Logic and fact do not support the claim that piracy is harming the industry, shoving a stick up my ass does however. I've already blacklisted two game companies for giving me shit, and I'll buy Sony music when hell freezes over.
Now, you could argue that the kids weren't going to buy the candy anyway, so mimicking Jesus didn't hurt the candy industry, but it seems pretty clear to me which scenario has the most potential for harm.
Exactly, piracy has potential for harm. As does every activity one does. You could kill yourself sitting up in the morning, break a clot loose and give yourself a heart attack. Going jogging to avoid the heart attack could burst a defective blood vessel in your brain. You could kill a whole bunch of people by driving a car and having an accident through no fault of your own. Will you get up and go about your life tomorrow morning? Potentially, thousands of people will be depressed by this paragraph and end their own lives in despair!
Potential is what kids have before they go through public school. Prove it.
It isn't if you own the thing you are trying to sell. You'll only run into problems if someone else does, in which case you really shouldn't be selling it in the first place.
You mean the item that I manufacture and distribute myself yet magically belongs to someone else because they bought an expiring copyright and bribed people to change the laws for them later? Yeah, it sucks, but you're not as dumb as bodyless so you might figure this out eventually.
1) If someone is actually that committed to fairness, they deserve your respect, not an argument about why they should remove said footwear from their rectum
Or maybe they deserve a straight jacket?
2) While this metaphor may be applicable to some DRM schemes, it has nothing to do with copyright in general unless you consider paying for a product to be a form of torture.
A matter of scale. $20 for a 40 year old movie, that, by original intent, should be public domain available for anyone to reproduce and costs cents to recreate, is an obscenity. With the original intent, we'd have remastered versions of Star Wars that don't have stupid horse shit like Han Solo waiting for the bounty hunter to shoot first. Competing remastered versions, the remastered copy would be copyrighted after all.

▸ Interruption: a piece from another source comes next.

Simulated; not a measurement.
{"series": "Adsorption of the methylsilanes on bare rutile SnO₂(110)", "what_changes": "the number of methyl groups", "about": "These values are gathered from the members' own records, and the series may have further members that aren't given here. A pair of members is compared in the methods that have both. The methods disagree on it if two put it in opposite orders, each by more than any stated margin, and it's otherwise too close to tell if one is within that margin. Signs are counted likewise. A percentage is null where the mean size is within the margin. Agreement between methods doesn't show that they're right.", "quantities": [{"quantity": "adsorption energy, in eV", "methods_and_checks": ["Plane-wave PAW DFT, with one adsorbate in a periodic slab's cell. A learned potential proposed the poses, r²SCAN+rVV10 relaxed the best, and the other functionals took its lowest structure, which they relaxed again on metals and left as it was elsewhere, so another form may be lower in them. Each value is for the lowest structure found in which the adsorbate stays whole, counted from the clean slab and the free adsorbate, and is negative for binding. A member that reacted in every start has no such value, and is missing. Reactions weren't searched for and no barrier was calculated, so a member with no remark on a lower product may be only metastable too. Members can also differ in their cell, as each one's coverage shows, and unlike surfaces in their slab's thickness and in how fully they're ended."], "members": [{"member": "SiH4", "note": "0.8 per nm²; H partly bonded to the surface's Sn at 2.08 Å; the search also met a lower product of a reaction, at -2.98 eV in r²SCAN+rVV10; its class is unchecked against measurements; its own record has a doubt", "r²SCAN+rVV10": -0.63, "rev-vdW-DF2": -0.51, "RPBE-D3": -0.42, "HSE06-D3": -0.68, "ωB97M-V": -0.65}, {"member": "SiHMe3", "note": "0.8 per nm²; H bonded to the surface's Sn at 2.00 Å; the search also met a lower product of a reaction, at -3.47 eV in r²SCAN+rVV10; its class is unchecked against measurements; its own record has a doubt", "r²SCAN+rVV10": -1.32, "rev-vdW-DF2": -1.1, "RPBE-D3": -0.99, "HSE06-D3": -1.42, "ωB97M-V": -1.37}], "agreement": {"margin": 0.05, "all methods": {"on_each_member's_sign": {"agree": 2, "disagree": 0}, "on_each_pair's_order": {"agree": 1, "disagree": 0}}, "rev-vdW-DF2 against r²SCAN+rVV10": {"on_each_member's_sign": {"agree": 2, "disagree": 0}, "on_each_pair's_order": {"agree": 1, "disagree": 0}, "mean_difference": 0.17, "mean_absolute_difference_as_percent_of_the_mean_size": 17.4, "mean_absolute_difference_in_changes_between_members_as_percent_of_their_mean_size": 14.5}, "RPBE-D3 against r²SCAN+rVV10": {"on_each_member's_sign": {"agree": 2, "disagree": 0}, "on_each_pair's_order": {"agree": 1, "disagree": 0}, "mean_difference": 0.27, "mean_absolute_difference_as_percent_of_the_mean_size": 27.7, "mean_absolute_difference_in_changes_between_members_as_percent_of_their_mean_size": 17.4}, "HSE06-D3 against r²SCAN+rVV10": {"on_each_member's_sign": {"agree": 2, "disagree": 0}, "on_each_pair's_order": {"agree": 1, "disagree": 0}, "mean_difference": -0.075, "mean_absolute_difference_as_percent_of_the_mean_size": 7.7, "mean_absolute_difference_in_changes_between_members_as_percent_of_their_mean_size": 7.2}, "ωB97M-V against r²SCAN+rVV10": {"on_each_member's_sign": {"agree": 2, "disagree": 0}, "on_each_pair's_order": {"agree": 1, "disagree": 0}, "mean_difference": -0.035, "mean_absolute_difference_as_percent_of_the_mean_size": 3.6, "mean_absolute_difference_in_changes_between_members_as_percent_of_their_mean_size": 4.3}}}]}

The potential effect of piracy is always being dragged about despite the evidence that says otherwise, yet the potential effect of copyright laws are irrelevant and have no bearing. Is that about right?
You don't like the product, you don't get it. You don't like the company, don't buy from them. The solution is that simple. Not wanting to get something from its owner does not mean someone is required to get it from another source. If pirating a game really doesn't affect the game industry, then a boycott is just as good a protest as pirating.
Oddly enough, that's exactly the case, I boycott companies that piss me off. Weird huh?
That last sentence of yours is just perfect. Think about it a while, you should be able to figure it out.